There currently exists a minimum of 126 wolves, 27 packs and 15 breeding pairs in the state, according to WDFW’s most recent report. While most of those wolves live in Northeast Washington, there is evidence through tracking and scat studies, of wolf populations expanding beyond the eastern third of the state. CAPR believes comprehensive state-wide wolf management is the best path forward in wolf management plans as directed through the Washington State Department of Fish and Wildlife recovery objectives intended to ensure the reestablishment of a self-sustaining population of wolves in Washington.
In Washington State, it was anticipated that the wolf population in Washington would increase through natural dispersal of wolves from adjacent populations, and the eventual return of wolf management to the State would occur and after Federal delisting. Therefore, Washington state is well prepared for the federal delisting of the wolf with a management plan for wolves within the state. The purpose of the plan is to facilitate reestablishment of a self-sustaining population of gray wolves in Washington and to encourage social tolerance for the species by addressing and reducing conflicts. An advisory Wolf Working Group was appointed at the outset, beginning in 2011 to give recommendations on the plan. In addition, the plan underwent extensive peer and public review prior to finalization. The collaborative experience as established though this working group has resulted in an expanded understanding of the effectiveness and importance of a wolf plan that includes tools to manage and understand the presence and impact of wolf populations and the best management practices required to most effectively manage wolf populations at the State level.

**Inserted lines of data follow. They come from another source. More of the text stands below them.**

Calculated properties

Crystal & Space group & System & Method & Remark & Result \\
\hline
AgNi$_{2}$Al & P3m1 & (10-10) plane strained biaxially by -2.4% & GGA-PBE & - & volume 13.3 Å³/atom \\
Mn$_{3}$Co$_{6}$Ga$_{2}$Si & I4/mmm & - & GGA-PBEsol & - & density of states within about 0.4 eV of the Fermi level 0.493 states/eV per atom; spin polarisation near the Fermi level 67.71 %; largest spin moment on one atom 2.800 μB \\
NbWO$_{4}$ & Cmmm & (001) plane strained biaxially by +1.2% & GGA-PBE & - & volume 11.8 Å³/atom \\
Mg$_{2}$CdHg$_{3}$O$_{6}$ & P3m1 & - & optB88-vdW & doubtful & density of states within about 0.4 eV of the Fermi level 0.055 states/eV per atom \\
Ge3C2 & Cm & +1.5% biaxial strain in the (001) plane & GGA-PBE & - & lattice constant a 19.75 Å; lattice constant b 3.128 Å; lattice constant c 4.817 Å; density 5.570 g/cm³; mean distance to the nearest neighbour 1.956 Å; shortest distance from C to its first shell of neighbours 1.499 Å \\
LuLaTa$_{2}$O$_{8}$ & P2 & - & r²SCAN & - & hole mass (harmonic mean over directions) 3.073 m_e \\
Y$_{2}$InAlN$_{4}$ & P2/m & - & PET-OMAD-S (machine-learned potential) & - & shear modulus (Hill average) 84.76 GPa; Young's modulus (Hill average) 219.8 GPa; Poisson's ratio (Hill average) 0.297; longitudinal speed of sound in a polycrystal 6.811 km/s; transverse speed of sound in a polycrystal 3.663 km/s; elastic Debye temperature 526.8 K \\
V$_{3}$CrO$_{8}$ & Cmmm & (001) plane strained biaxially by +0.5% & MACE-MPA-0 (machine-learned potential) & - & energy relative to the unstrained cell 0.313 meV/atom; mean in-plane stress, positive in tension 1.030 GPa \\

Calculated properties

| Formula | Case | Theory | Remark | Energy (enthalpy) relative to AbA BcB stacking [meV per unit cell] | Interlayer spacing between the facing atomic planes [Å] |
|---|---|---|---|---|---|
| a parallel bilayer of WS2 midway between AbA BcB and AbA CaC stacking | under a vertical pressure of 4 GPa, sites lettered from the bottom, anions in capitals | r2SCAN+rVV10 | not checked against measurements | 34.74 | 2.892 |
CaAg3In2 in C2/m, monoclinic was studied in r²SCAN, where its bare plasma frequency ωpl equals 4.68 eV, its root-mean-square Fermi velocity equals 7.31 ×10⁵ m/s, its ρλ equals 17.6 ×10⁻¹⁶ Ω m², its minimum plasma frequency equals 3.55 eV, its max. plasma freq. equals 5.35 eV and its resistivity–mean free path product along the best axis equals 13.4 ×10⁻¹⁶ Ω m².
Ti5NiSb3 in P63/mcm, hexagonal was studied in r²SCAN, where its calculated fundamental gap including spin–orbit effects equals 0.00 eV.
K3AgU2S6 in C2/m was studied in r2SCAN+rVV10, where its net spin moment equals 0.33 μ_B/atom.
Within r²SCAN, Y2ZnIn3 in Pmm2, orthorhombic is found to have an Y 4d electron count per atom (filled states) of 2.3, an yttrium 4d band centre (filled states only, Fermi level at zero) of -1.93 eV, a Zn 3d electron count per atom (filled states) of 9.9, a zinc 3d band centre (filled states only, Fermi level at zero) of -7.56 eV, an In 5s electron count per atom (filled states) of 1.1 and an indium 5s band centre (filled states only, Fermi level at zero) of -6.33 eV.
| compound | space group | system | theory | result |
|---|---|---|---|---|
| fergusonite YNbO$_{4}$ | No. 15 | tantalum at the niobium position (Ta$_\text{Nb}$), site fraction 1/4 | r²SCAN | unit-cell edge length a 7.050 Å; unit-cell edge length b 10.98 Å; c lattice constant 5.082 Å; mean dopant-site bond length (CN = 4) 1.900 Å; relative change in volume per atom -0.072 % |
| HfTa2O6 | P-3m1 | - | GGA-PBE | unit-cell edge length a 3.621 Å; c lattice constant 8.338 Å; D$_{calc}$ 11.16 g/cm^3; nearest-neighbor distance averaged over all atoms 2.148 Å; smallest interatomic separation 2.135 Å |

The Washington State plan recovery goals are codified under state law and include strategies for regional recovery and conflict management with domestic animal husbandry and with managing the ungulate population.
The specific target numbers and population distribution goals are listed in state law:
To reclassify from State endangered to State threatened status: 6 successful breeding pairs present for 3 consecutive years, with 2 successful breeding pairs in each of the three recovery regions.
To reclassify from State threatened to State sensitive status: 12 successful breeding pairs present for 3 consecutive years, with 4 successful breeding pairs in each of the three recovery regions.
To delist from State sensitive status: 15 successful breeding pairs present for 3 consecutive years, with 4 successful breeding pairs in each of the three recovery regions and 3 successful breeding pairs anywhere in the State.
In addition to the delisting objective of 15 successful breeding pairs distributed in the three geographic regions for 3 consecutive years, an alternative delisting objective is also established whereby the gray wolf will be considered for delisting when 18 successful breeding pairs are present, with 4 successful breeding pairs in the Eastern Washington region, 4 successful breeding pairs in the Northern Cascades region, 4 successful breeding pairs distributed in the Southern Cascades and Northwest Coast region, and 6 anywhere in the State.